When shopping for an electric radiator cooling fan, they may all look alike… with the only difference being the price. Are they really all the same…? Read on…




When shopping for an electric radiator cooling fan one of the first things you need to look at… is the pitch of the blades, and how many there are. As common sense would tell you the more blades the more air the fan will move. But that only works if the pitch of those blades is aggressive (or angled steeply) to move the air. But…the steeper the pitch and the more blades there are…the larger the motor will have to be to spin those blades. If a fan has a lot of blades but the pitch of those blades is flat… you will get the riverboat paddle wheel affect where the fan will make a lot of noise but not move much air, like a riverboat paddle wheel.

     


Which brings us to the fan motors. The majority of aftermarket electric radiator cooling fan motors are bushing motors. They are less expensive to manufacture will have slightly less horsepower and require more electricity from your charging system.

Ideally, an electric radiator-cooling fan should be built with a ball bearing motor. Ball bearing motors are much more efficient (less internal friction) so they develop more horsepower and require less electricity from your charging system. That means a fan can be built with more blades and those blades can have a more aggressive pitch to move more air, which is the purpose of installing an electric radiator-cooling fan in the first place.
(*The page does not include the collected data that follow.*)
First-principles data

compound	case	method	remark	smallest unit cell dimension [Å]	length of the second-longest cell vector [Å]	largest unit cell length [Å]	V/f.u. [Å³]	largest displacement magnitude u<sub>max</sub> from ideal positions [Å]
α-PbO2-type TiO2 with 1 Y for Ti and 1 V for Ti in 8 formula units	lowest arrangement found, stress-free, space group P1	r²SCAN+rVV10	not checked against measurements; the α-PbO2-type cell is partly reconstructed; the α-PbO2-type cell's phonons weren't tested	4.648	4.915	5.542	31.65	0.41
anatase TiO2 with 1 Al for Ti and 1 Cl for O in 8 formula units	lowest arrangement found, stress-free, space group P1	r²SCAN+rVV10	not checked against measurements	3.742	3.907	9.462	34.58	0.62
Si-doped anatase TiO<sub>2</sub> (4 Si replacing Ti per 8 f.u.)	one special quasirandom structure, stress-free, space group P2221	r²SCAN+rVV10	not checked against measurements	3.625	3.625	9.054	29.74	0.21
Ga/P co-substituted anatase TiO<sub>2</sub> with 1 Ga and 1 P on the Ti sublattice per 8 f.u.	relaxed to zero stress, lowest-energy configuration sampled, SG P1	r²SCAN+rVV10	not checked against measurements	3.661	3.793	9.992	34.68	0.69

DFT results

K2Y2SeS3 (#8) / HISS (remark: doubtful: it includes the strain energy of another functional's geometry) / alloy formation enthalpy from the P-3m1 parent compounds KYS2 and KYSe2: 5.028 meV atom⁻¹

Also be aware of CFM (cubic feet a minute) ratings of electric radiator cooling fans. Most of those ratings are established without the fan being attached to any radiator. But in the real world when you attach an electric radiator cooling fan to a radiator... the actual air flow you get on the output side of the radiator will be much less (sometimes as much as 50% less) depending on the radiator design, how close the fins are, how big the tubes are, and the thickness of the radiator.

A better judge of the quality of an electric radiator-cooling fan is the number of blades, and the aggressiveness or pitch of those fan blades. Also check to see if the motor is a ball bearing motor (which will provide a much longer service compared to a bushing motor) and will require less electricity from your charging system. This is especially important if your electrical system is 6-volts. If the motor is sealed and is water resistant that is also a plus, as radiators have been known to overflow and force coolant out the overflow. If your fan motor is not sealed the coolant will get inside and ruin the fan motor.





Lastly…the fan mounting is very important. Your fan should mount using metal brackets like these. Some fans use nylon wire ties that pass thru the radiator core. The weight of the fan and the vibration over time will eventually wear a hole in the radiator core.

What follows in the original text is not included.